Decades of HRs Violations in Khyber Pakhtunkhwa Foments Trouble for Islamabad

While Pakistan’s economy hangs on to dear life waiting for the stalled IMF bailout package and playing a global victim, domestically it has unleashed a new surge of violence on the already oppressed people of Khyber Pakhtunkhwa (KPK). Human rights issues in KPK should make the donors question and review the grounds for such a donation.

The government has been incessantly violating fundamental civil rights such as the freedom of association and free speech. The militant violence on them ranges anywhere from torture, extrajudicial killings, and sexual abuses against women, children, and transgender to enforced disappearances. The ethnic minorities especially are at the mercy of the majority Muslim rule who have avowed to “cleanse” all villages for the creation of Al-Bakistan – a Punjabi concept quickly gaining popularity aimed to Arabicise and purify the region.

The dissolution of the KP assembly has the political situation in chaotic place. Uncertainty is the order of the day and that has motivated the locals even further to run wild. At the same time, the Pakistan government and the Army (interchangeable concepts), readily turn a blind eye.

Since the beginning of the year, more than 14 activists and human rights defenders have been killed and a dozen are missing after being abducted by the military or intelligence agencies while they were holding peaceful protests requesting the right to live in dignity. Pak Army has made it a sport to pick up innocent people to be tortured or detained without any charge.

The Pashtun and Baloch people have always been the most vulnerable targets. The recent figures released by COIOED in July 2022 revealed that 8696 missing cases were reported, out of which 6513 cases were solved while 2219 are still pending. Of course, there is a larger number of unreported cases of people who will never return and will be buried in unnamed graves.

According to the Pashtun Tahaffuz Movement (PTM) chief, Manzoor Ahmed Pashteen, over 5000 people from Pashtun ethnicities are still missing. The helpless families of these people have no one to turn to except the PTM. When the PTM tries to represent this cause, they are dealt with strict measures.

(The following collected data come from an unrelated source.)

Fe 2.488 10.744 -2.318
Fe 7.28 10.739 -2.315
B 8.799 7.492 -2.249
B 4.013 9.215 -2.247
B 8.801 9.222 -2.247
B 5.558 2.056 -1.466
B 10.348 2.062 -1.472
B 5.563 5.102 -1.464
B 10.347 5.109 -1.465
B 5.562 6.832 -1.462
B 10.35 6.839 -1.461
B 5.56 9.875 -1.457
B 10.347 9.879 -1.46
Fe 2.292 3.584 -1.388
Fe 7.083 3.583 -1.392
Fe 2.295 8.36 -1.388
Fe 7.085 8.357 -1.389
Fe 4.694 3.579 -0.46
Fe 9.479 3.58 -0.465
Fe 4.696 8.35 -0.459
B 3.161 0.328 -0.386
B 7.951 0.33 -0.395
B 3.17 2.059 -0.395
B 7.945 2.059 -0.394
B 3.171 5.109 -0.412
B 7.948 5.109 -0.401
B 3.164 6.837 -0.398
B 7.956 6.841 -0.39
Fe 9.488 8.359 -0.449

One B vacancy (B63Fe32, charge -2, atomic moments summing to 1 μB), loosely relaxed in r2SCAN:
95
Lattice="0 9.5509 0 9.5762 0 0 4.7881 4.7754 -7.4282" pbc="T T T"
Fe 4.856 5.983 -7.005
Fe 9.67 5.969 -6.969
B 6.391 7.481 -7.044
B 11.2 7.491 -7.036
B 6.407 9.223 -7.034
B 11.201 9.222 -7.032
Fe 9.668 10.746 -6.968
Fe 4.879 10.757 -6.969
B 6.415 12.286 -7.004
B 11.201 12.272 -7.023
B 6.388 14.014 -7
B 11.204 13.999 -7.025
B 8.775 4.455 -5.958
Fe 7.265 5.986 -6.016
Fe 12.067 5.972 -6.034
B 3.998 7.488 -5.987
B 8.795 7.49 -5.971
B 4.014 9.225 -5.972
B 8.801 9.222 -5.97
Fe 7.281 10.737 -6.04
Fe 12.064 10.739 -6.036
B 4.057 12.312 -5.953
B 8.801 12.272 -5.968
B 4.076 4.507 -5.879
B 5.564 6.868 -5.302
B 10.352 5.1 -5.176
B 10.348 6.831 -5.175
B 5.558 9.888 -5.179
B 10.35 9.881 -5.176
B 5.572 11.63 -5.168
B 10.351 11.613 -5.174
Fe 7.101 3.552 -5.101
Fe 11.864 3.572 -5.112
Fe 7.087 8.37 -5.111
Fe 11.873 8.357 -5.105
Fe 9.484 3.582 -4.17
B 3.238 5.097 -4.169
Fe 4.706 8.334 -4.19
Fe 9.486 8.356 -4.176
Fe 4.662 3.546 -4.142
B 7.91 5.101 -4.129
B 3.169 6.831 -4.105
B 7.942 6.828 -4.122
B 3.163 9.88 -4.118
B 7.949 9.882 -4.113
B 3.167 11.611 -4.105
B 7.947 11.612 -4.104
B 6.395 2.709 -3.337
B 11.198 2.721 -3.312
B 6.394 4.434 -3.33
B 11.218 4.455 -3.338
Fe 4.898 5.965 -3.255
Fe 9.663 5.975 -3.258
B 6.412 7.49 -3.322
B 11.197 7.487 -3.315
B 6.409 9.219 -3.312
B 11.202 9.218 -3.309
Fe 4.879 10.721 -3.254
Fe 9.667 10.745 -3.256
B 4.011 2.715 -2.264
B 8.801 2.72 -2.257
B 4.015 4.436 -2.266
B 8.793 4.45 -2.265
Fe 2.49 5.966 -2.322
Fe 7.277 5.966 -2.324
B 4.012 7.484 -2.252
B 8.8 7.493 -2.25
Fe 2.492 10.742 -2.325
Fe 7.276 10.739 -2.326
B 4.012 9.214 -2.247
B 8.804 9.222 -2.249
B 5.558 2.056 -1.469
B 10.348 2.06 -1.457
B 5.56 5.102 -1.464
B 10.347 5.112 -1.467
B 5.56 6.831 -1.459
B 10.35 6.842 -1.461
B 5.561 9.876 -1.46
Fe 2.293 3.584 -1.392
Fe 7.08 3.587 -1.395
Fe 2.295 8.362 -1.386
Fe 7.087 8.359 -1.39
B 10.345 9.891 -1.449
Fe 4.694 3.577 -0.46
Fe 9.478 3.601 -0.469
Fe 4.697 8.351 -0.46
B 3.154 0.331 -0.379
B 7.95 0.336 -0.4
B 3.159 2.059 -0.381
B 7.953 2.062 -0.407
B 3.163 5.105 -0.405
B 7.95 5.112 -0.402
B 3.16 6.835 -0.398
B 7.957 6.843 -0.391
Fe 9.488 8.36 -0.45

One interstitial Fe atom (B64Fe33, charge +2, atomic moments summing to 4 μB), loosely relaxed in r2SCAN:
97
Lattice="0 9.5509 0 9.5762 0 0 4.7881 4.7754 -7.4282" pbc="T T T"
B 6.411 7.489 -7.075
B 6.412 9.221 -7.072
Fe 4.884 5.965 -6.996
Fe 9.661 5.955 -7.012
B 11.18 7.492 -7.049
B 11.184 9.217 -7.049
Fe 4.883 10.747 -6.993
Fe 9.66 10.76 -7.013
B 6.414 12.27 -7.04
B 6.416 13.991 -7.038
B 11.104 4.447 -6.915
B 11.103 12.259 -6.92
Fe 7.279 5.964 -6.073
B 8.825 7.482 -6.074
B 8.822 9.229 -6.076
Fe 7.28 10.747 -6.072
B 8.78 4.443 -5.991
Fe 12.075 5.982 -6.027
B 4.028 7.493 -6
B 4.026 9.218 -5.996
Fe 12.076 10.723 -6.028
B 8.78 12.268 -5.993
B 4.008 4.455 -5.942
B 4.009 12.257 -5.943
B 5.568 5.095 -5.198
B 10.342 5.086 -5.206
B 5.581 6.825 -5.199
B 10.368 6.801 -5.226
Fe 7.083 8.358 -5.209
B 5.581 9.885 -5.199
B 10.366 9.911 -5.229
B 5.568 11.617 -5.195
B 10.342 11.625 -5.209
Fe 7.073 3.581 -5.121
Fe 11.857 3.582 -5.085
Fe 11.925 8.356 -5.149
Fe 9.601 8.357 -4.432
B 8.019 6.799 -4.285
B 8.016 9.914 -4.285
Fe 4.69 3.579 -4.19
Fe 9.471 3.578 -4.185
Fe 4.706 8.353 -4.203
B 3.166 5.106 -4.126
B 7.955 5.088 -4.135
B 3.159 6.845 -4.123
B 3.158 9.867 -4.127
B 3.166 11.606 -4.124
B 7.955 11.626 -4.131
B 6.355 7.456 -3.425
B 11.171 7.491 -3.361
B 11.172 9.218 -3.357
B 6.358 9.258 -3.432
B 6.396 2.712 -3.334
B 11.184 2.713 -3.322
B 6.399 4.446 -3.333
B 11.186 4.448 -3.321
Fe 4.873 5.972 -3.287
Fe 9.658 5.975 -3.264
Fe 4.873 10.743 -3.287
Fe 9.658 10.739 -3.265
Fe 8.185 8.356 -2.9
B 4.016 2.714 -2.287
B 8.79 2.714 -2.284
B 4.015 4.448 -2.286
B 8.79 4.447 -2.282
Fe 2.496 5.966 -2.348
Fe 7.253 5.97 -2.344
B 4.013 7.491 -2.286
B 4.011 9.22 -2.286
Fe 2.496 10.743 -2.348
Fe 7.251 10.738 -2.344
B 8.821 6.915 -1.633
B 8.82 9.801 -1.629
B 5.563 2.06 -1.493
B 10.38 2.081 -1.5
B 5.564 5.101 -1.495
B 10.38 5.079 -1.5
B 5.512 6.822 -1.46
B 5.511 9.889 -1.461
Fe 2.302 3.582 -1.426
Fe 7.089 3.582 -1.409
B 0.93 6.831 -1.432
Fe 2.287 8.357 -1.429
B 10.506 9.878 -1.444
Fe 6.941 8.358 -1.199
Fe 4.697 3.579 -0.509
Fe 9.486 3.578 -0.496
Fe 4.636 8.353 -0.467
B 3.163 0.329 -0.432
B 3.173 2.065 -0.429
B 7.951 2.091 -0.362
B 3.172 5.097 -0.43
B 7.95 5.073 -0.37
B 3.165 6.832 -0.431
Fe 9.462 8.352 -0.426
B 7.854 0.291 -0.215
B 7.859 6.872 -0.213

One interstitial Fe atom (B64Fe33, charge +4, atomic moments summing to 2 μB), loosely relaxed in r2SCAN:
97
Lattice="0 9.5509 0 9.5762 0 0 4.7881 4.7754 -7.4282" pbc="T T T"
B 6.411 7.49 -7.071
B 11.182 7.491 -7.055
B 6.411 9.221 -7.068
B 11.187 9.219 -7.054
Fe 4.881 5.961 -7.008
Fe 9.663 5.957 -7.012
Fe 4.881 10.753 -7.009
Fe 9.661 10.756 -7.014
B 6.41 12.271 -7.042
B 6.413 13.993 -7.039
B 11.09 4.449 -6.906
B 11.089 12.259 -6.908
Fe 7.279 5.968 -6.071
B 8.825 7.482 -6.075
B 8.822 9.23 -6.076
Fe 7.278 10.745 -6.071
B 8.777 4.446 -5.988
Fe 12.074 5.982 -6.026
B 4.029 7.492 -6.003
B 4.027 9.22 -5.999
Fe 12.075 10.724 -6.024
B 8.775 12.264 -5.991
B 4.009 4.459 -5.94
B 4.011 12.253 -5.941
B 5.569 5.093 -5.204
B 10.346 5.086 -5.206
B 5.582 6.825 -5.204
B 10.377 6.815 -5.235
Fe 7.1 8.358 -5.181
B 5.581 9.886 -5.204
B 10.375 9.897 -5.239
B 5.57 11.619 -5.199
B 10.345 11.626 -5.212
Fe 7.071 3.581 -5.125
Fe 11.857 3.582 -5.089
Fe 11.919 8.357 -5.149
Fe 9.59 8.357 -4.399
B 8.024 6.796 -4.279
B 8.022 9.915 -4.28
Fe 4.689 3.579 -4.195
Fe 9.469 3.578 -4.185
Fe 4.712 8.354 -4.21
B 3.167 5.105 -4.126
B 7.956 5.082 -4.138
B 3.162 6.846 -4.126
B 3.163 9.867 -4.129
B 3.167 11.607 -4.123
B 7.955 11.629 -4.135
B 6.348 7.453 -3.419
B 11.178 7.491 -3.36
B 11.181 9.219 -3.356
B 6.353 9.26 -3.428
B 6.392 2.71 -3.336
B 11.185 2.712 -3.324
B 6.395 4.448 -3.335
B 11.186 4.449 -3.324
Fe 4.874 5.972 -3.291
Fe 9.656 5.977 -3.271
Fe 4.875 10.743 -3.29
Fe 9.655 10.736 -3.273
Fe 8.173 8.353 -2.855
Fe 2.498 10.743 -2.35
B 4.014 2.713 -2.289
B 8.791 2.714 -2.288
B 4.013 4.449 -2.289
B 8.792 4.445 -2.288
Fe 2.498 5.966 -2.35
Fe 7.256 5.984 -2.349
B 4.009 7.491 -2.294
B 4.009 9.221 -2.294
Fe 7.252 10.724 -2.348
B 8.834 6.838 -1.593
B 8.832 9.87 -1.597
B 5.564 2.065 -1.5
B 10.387 2.084 -1.508
B 5.563 5.097 -1.504
B 10.386 5.077 -1.509
B 5.5 6.821 -1.462
B 5.499 9.892 -1.46
Fe 2.303 3.582 -1.425
Fe 7.091 3.583 -1.416
B 0.949 6.835 -1.438
Fe 2.292 8.358 -1.427
B 0.947 9.874 -1.45
Fe 6.924 8.356 -1.196
Fe 4.699 3.579 -0.505
Fe 9.489 3.577 -0.497
Fe 4.633 8.353 -0.466
Fe 9.442 8.352 -0.461
B 3.16 0.332 -0.431
B 3.172 2.067 -0.431
B 7.955 2.09 -0.366
B 3.171 5.094 -0.431
B 7.953 5.075 -0.372
B 3.162 6.83 -0.431
B 7.85 0.271 -0.195
B 7.85 6.892 -0.192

While Muslims may still be spared, religious and ethnic minorities are treated as second-class citizens. Besides the torture and abuse, they are discriminated against in all spheres of life. Today, when Pakistan is facing severe food shortages and surviving an extra day, is a miracle, minorities are at the bottom of the list. Retailers do not even entertain them and their turn never arrives. At this point, quite literally they are living a life equal to animals.

Though Article 20 of Pakistan’s Constitution allows citizens to profess and practice their religion, the reality is quite different. The recent tightening of the Blasphemy laws has these minorities on their knees. Blasphemy is considered a criminal offense under Section 295-C of the Pakistan Penal Code, and people who are non-Muslims can be charged solely based on hearsay. Due to this, members of the Hindu, Sikh, and Christian communities have to face mob violence daily. It has been made very easy to target them and write their death sentence without having committed the crime.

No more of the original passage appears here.